Maintenance fee collection trend — Not just who owes today, but how collection has moved over six to twelve months. A committee that reports “collection improved from 68% to 79% over the past two quarters” is making a governance statement. A committee that reports only the current outstanding balance is reporting a snapshot. The trend is what tells residents whether the committee’s approach is producing results.

Occupancy breakdown — How many units are owner-occupied, tenanted, or vacant, and whether that split is shifting. This affects everything from visitor volume to fee recovery risk. A development with a rising proportion of tenanted units has different community dynamics than one that is predominantly owner-occupied.

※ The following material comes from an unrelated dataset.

# Estimates from a network trained on simulations for possibly hypothetical materials

crystal & space group & functional & remark & result \\
\hline
La2CoAgAs2O2 & P-4m2 & ML-DFT (r2SCAN) & without LO-TO splitting & highest optical phonon frequency at Γ 424 cm⁻¹ \\
R-3 manganese titanate (01-12) on a P2/c scandium tantalate (110) substrate & - & ML-r2SCAN+rVV10 with HSE06 band edges & - & valence band lineup (film measured from the substrate) 1.87 eV \\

The committee making policy for both needs to know which one they are actually managing.

Facility booking utilization — Which facilities are oversubscribed and which go unused. When a resident asks why the gym booking cap has not been reviewed, a committee with utilization data answers the question and moves on. Without it, the conversation becomes a debate about whether the problem is real. As we explored in Facility Booking Disputes Are the JMB’s Most Preventable Complaint, booking records are the foundation for enforcing rules fairly — and the same data that prevents disputes is what justifies policy changes at AGM.

Why the AGM Is the Right Moment to Surface This

An AGM is the one occasion each year when the committee reports to the people it governs. Residents arrive with observations, complaints, and opinions formed from their own daily experience of the development. When the committee’s picture of the development is sharper than what residents see from the ground floor, the conversation is grounded. When it is not, every question becomes a challenge.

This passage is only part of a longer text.